I am pleased to welcome to ELB Book Corner some of the authors of the Routledge Handbook of Election Law. Here is the second of three posts, by David Schultz.

ELB Book Corner

David Schultz

Freedom House notes that after a golden age of democracy Post World War II to the fall of the Berlin Wall and  the breakup of the Soviet Union,  it is in retreat across the world.  

Across the world as chapters by Inese Druviete and Eriks Kristens Selga (the Baltics), Ali Çarkoğlu (Turkey), Daniela Urosa (Latin America), Ugochukwu Ezeh (Africa), M. V. Rajeev Gowda and Varun Santhosh (India), Mohd Azizuddin Mohd Sani (Malaysia), Hassan Nasir Mirbahar (Pakistan), and Erik Johan Mobrand (South Korea) show, emerging and advanced democracies face election law challenges. Donald Trump’s refusal to recognize the  results of the 2020 US presidential elections demonstrates election law matters to democracy, but how?

            David Schultz argues that  election law are the rules that translate democratic theory into practice.  He examines constitutional clauses from around the world that address issues of election law such as formal rules regarding voting rights, rights of political parties,  a free press, and free expression.  He found little correlation  between these clauses and whether a country was a democracy.  Schultz concludes that  that we need to examine the impact of constitutional courts, statutory provisions, and political culture and other values and unwritten rules when it comes to explaining how and whether campaigns and elections and election law promote democracy.
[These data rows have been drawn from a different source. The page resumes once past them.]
Ir -0.596 3.966 12.653
Ir 6.07 4.611 12.671
Ir 7.396 11.672 12.658
Ir 8.216 2.506 12.8
Ir -1.08 8.734 12.767
O 8.826 8.36 13.009
Ir -3.154 11.055 13.142
O 10.883 3.167 13.465
O -0.537 11.726 13.581
O 9.191 5.277 13.654
O -1.947 7.018 13.774
O 6.849 9.914 13.836
O 7.55 0.838 13.893
O 4.859 2.908 13.928
O 5.137 7.821 14.116
O 2.335 8.421 14.113
O 0.941 0.536 14.233
O 10.165 0.455 14.327
Si 3.353 3.526 14.309
Si -0.964 5.771 14.29
Si 3.16 11.638 14.258
Si 1.239 2.177 14.353
O 0.531 6.385 14.35
Si 6.477 6.95 14.382
Si 8.168 9.122 14.411
Si 9.989 4.058 14.527
O 3.387 5.138 14.531
O -0.148 9.394 14.534
O -0.022 3.159 14.572
O 6.33 5.349 14.572
Si 1.42 9.693 14.551
O 8.733 3.072 14.792
O -3.772 10.055 14.832
O -2.023 4.944 15.329
O 7.61 7.817 15.26
O 2.517 2.557 15.371
O 2.284 10.772 15.453

A slab (Ir48O24Si48), relaxed in rev-vdW-DF2 with the first 48 atoms held:
120
Lattice="13.176 0 0 -5.5698 11.9409 0 0 0 22.5" pbc="T T F"
Si 6.923 2.416 6
Si -0.296 2.818 6
Si 2.237 5.401 6
Si 8.194 5.803 6
Si -2.449 8.386 6
Si 3.507 8.788 6
Si 6.04 11.371 6
Si -1.179 11.774 6
Ir 0.398 0.6 6.788
Ir 4.62 2.107 6.788
Ir 8.888 3.585 6.788
Ir -0.066 5.092 6.788
Ir 4.201 6.571 6.788
Ir 8.423 8.078 6.788
Ir -0.485 9.556 6.788
Ir 3.737 11.063 6.788
Ir 6.696 0.194 7.05
Ir 10.963 1.672 7.05
Ir 2.009 3.179 7.05
Ir 6.277 4.657 7.05
Ir -2.677 6.164 7.05
Ir 1.59 7.643 7.05
Ir 5.812 9.15 7.05
Ir -3.096 10.628 7.05
Si 2.703 0.961 7.837
Si 8.66 1.364 7.837
Si 11.193 3.947 7.837
Si 3.973 4.349 7.837
Si 6.506 6.932 7.837
Si -0.713 7.334 7.837
Si 1.82 9.917 7.837
Si 7.777 10.319 7.837
Si 12.434 0.724 8.916
Si 5.215 1.126 8.916
Si 7.747 3.709 8.916
Si 0.528 4.111 8.916
Si 3.061 6.694 8.916
Si 9.018 7.096 8.916
Si -1.625 9.68 8.916
Si 4.331 10.082 8.916
Ir 10.131 0.415 9.704
Ir 1.222 1.894 9.704
Ir 5.444 3.401 9.704
Ir 9.712 4.879 9.704
Ir 0.758 6.386 9.704
Ir 5.025 7.864 9.704
Ir -3.929 9.371 9.704
Ir 0.339 10.849 9.704
Ir 6.63 10.474 9.941
Ir -2.245 11.911 9.884
Ir 2.849 4.516 10.009
Ir 7.113 5.952 9.983
Ir 7.577 1.534 10.096
Ir 2.449 9.001 10.114
Ir -1.351 2.973 10.27
Ir -1.843 7.526 10.259
Si 3.492 2.292 10.589
Si 7.273 8.271 10.633
Si 4.848 5.647 10.668
Si -4.536 11.601 10.656
Si 9.526 2.651 10.927
Si -1.186 5.307 10.872
Si 0.297 8.517 10.97
Si 2.535 11.305 11.007
Si 5.979 2.375 11.718
Si 8.377 4.825 11.703
Si 1.322 5.224 11.746
Si 3.775 7.811 11.747
Si -0.855 10.77 11.684
Si 5.023 11.205 11.703
Si -3.594 8.322 11.934
Si 0.042 1.655 11.959
Ir 2.029 2.916 12.329
Ir 6.085 4.607 12.432
Ir 5.704 8.972 12.424
Ir -3.238 10.64 12.373
Ir 4.138 1.133 12.474
Ir 7.638 7.171 12.595
Ir 7.401 11.312 12.625
Ir 3.72 5.674 12.674
Ir -0.438 4.052 12.784
Ir -1.186 8.76 12.79
O 10.792 0.407 12.921
O 9.278 5.583 12.902
Ir 8.032 2.792 12.996
Ir -1.778 6.306 13.019
Ir 3.285 10.081 12.967
O -0.012 11.491 13
Ir 10.665 2.575 13.067
O 1.573 6.279 13.064
Ir 1.383 8.463 13.304
Ir 7.55 0.368 13.399
O -0.573 2.14 13.513
O -2.92 7.997 13.491
O 5.008 3.949 14.077
Si 9.828 4.488 14.18
Si 0.221 6.181 14.232
O -3.101 11.663 14.213
Si 9.687 0.425 14.295
Si 5.072 2.349 14.348
O 1.892 2.502 14.316
Si 0.373 10.304 14.31
O 6.66 1.924 14.44
O 4.54 6.354 14.385
O 7.851 7.847 14.438
O 3.125 8.552 14.449
Si 2.864 1.245 14.528
Si 4.656 7.958 14.469
Si 6.824 9.121 14.579
O -1.079 9.704 14.649
O 7.394 10.633 14.569
O 8.393 3.904 14.667
O 0.258 4.628 14.655
O 4.212 10.81 14.699
O -2.365 5.554 14.886
O 10.288 1.765 14.971
O 0.658 7.53 15.012
O 1.354 11.301 15.111
O 4.115 1.676 15.537
O 5.638 8.594 15.63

            Mark Rush focuses on what representative government in classic and contemporary contexts means. He identifies tensions within democratic theory concerning what constitutes “the will of the people,” the notion of “fair and effective representation,” and how changes in the context in which elections are conducted affect our understanding of democracy and representation. These changes have resulted from technological advances, legal reforms and, paradoxically, the democratization of politics and political power.   He concludes that the future viability of democracy will be contingent upon developing a viable system of capturing the will of the people. 

           Steve Mulroy examines the state of democracy in America, once reputed as the greatest democracy in the world.  He notes five election reform areas where the U.S. is an outlier: (1) voter registration; (2) voter ID; (3) felon disenfranchisement; (4) redistricting; and (5) Proportional Representation (PR). His chapter compares and contrasts across countries, notes trends, and makes recommendations, including Automatic Voter Registration  (AVR), alternatives to photo IDs, eased felon reenfranchisement, nonpartisan districting commissions, and PR. 

Graeme Orr takes an anthropological approach to election law, depicting elections as rituals.  He argues that  electoral politics is as much a sociological experience as it is an instrumental battle for persuasion and power.  This understanding of elections as rituals involves more than just paying heed to the symbolic and customary aspects of democracy.  It includes considering how different systems of campaigning or voting – including particularities of their regulation and technologies – shape how elections are experienced by citizens and elites alike. 

Finally, as chapters by Emily Schnurr and Barbara Jouan Stonestreet tell us, who gives money and how and how elections are financed matters in terms of who gets to speak, run, or participate in elections. Drude Dahlerup and Lenita Freidenvall examine the impact of gender quotas to improve representation of women,  and Enira Bronitskaya  and Jurij Toplak look at  how persons of disabilities are protected or challenged in voting and participating, and  chapters by Alexander Shylk, Bob Watt, and  Mathieu Leloup look at the mechanisms in place to resolve  election disputes or administer elections as important to democracy building.